*WHAT YOU WILL DO*
According to the WriteORC class documentation, which mode does the setMode method currently not support?

=== TEXT PROVIDED ===

All Implemented Interfaces:
LogicalOperator, RecordSinkOperator, SinkOperator<RecordPort>

public class WriteORC extends AbstractWriter
Write data in the Apache Hive ORC format. See https://cwiki.apache.org/confluence/display/Hive/LanguageManual+ORC#LanguageManualORC-ORCFileFormat
  • Field Details

  • Constructor Details

  • Method Details

    • computeFormat

      protected DataFormat computeFormat(CompositionContext ctx)
      Description copied from class: AbstractWriter
      Determines the data format for the target. The returned format is used during composition to construct a WriteSink operator. If an implementation supports schema discovery, it must be performed in this method.
      Specified by:
      computeFormat in class AbstractWriter
      Parameters:
      ctx - the composition context for the current invocation of AbstractWriter.compose(CompositionContext)
      Returns:
      the target format to use
    • setMode

      public void setMode(WriteMode mode)
      Sets how the writer should handle an existing target. Note that APPEND mode is currently not supported.
      Overrides:
      setMode in class AbstractWriter
      Parameters:
      mode - the behavior to use for existing files
    • getCompression

      public com.actian.dataflow.hive.shims.ORCCompression getCompression()
    • setCompression

      public void setCompression(com.actian.dataflow.hive.shims.ORCCompression compression)
      Sets the compression mode to use within the ORC file.
      Parameters:
      compression - The compression mode
    • getStripeSize

      public long getStripeSize()

=== AVAILABLE DATA ===

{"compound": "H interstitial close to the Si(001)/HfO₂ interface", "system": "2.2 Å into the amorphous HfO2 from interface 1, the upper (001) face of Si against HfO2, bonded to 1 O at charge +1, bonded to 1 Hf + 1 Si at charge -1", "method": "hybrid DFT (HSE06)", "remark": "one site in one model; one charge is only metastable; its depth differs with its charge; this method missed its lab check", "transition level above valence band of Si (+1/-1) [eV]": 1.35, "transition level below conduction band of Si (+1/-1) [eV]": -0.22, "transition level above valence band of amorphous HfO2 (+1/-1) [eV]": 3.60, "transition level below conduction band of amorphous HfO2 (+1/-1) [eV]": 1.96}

===

*OUTPUT*
APPEND mode.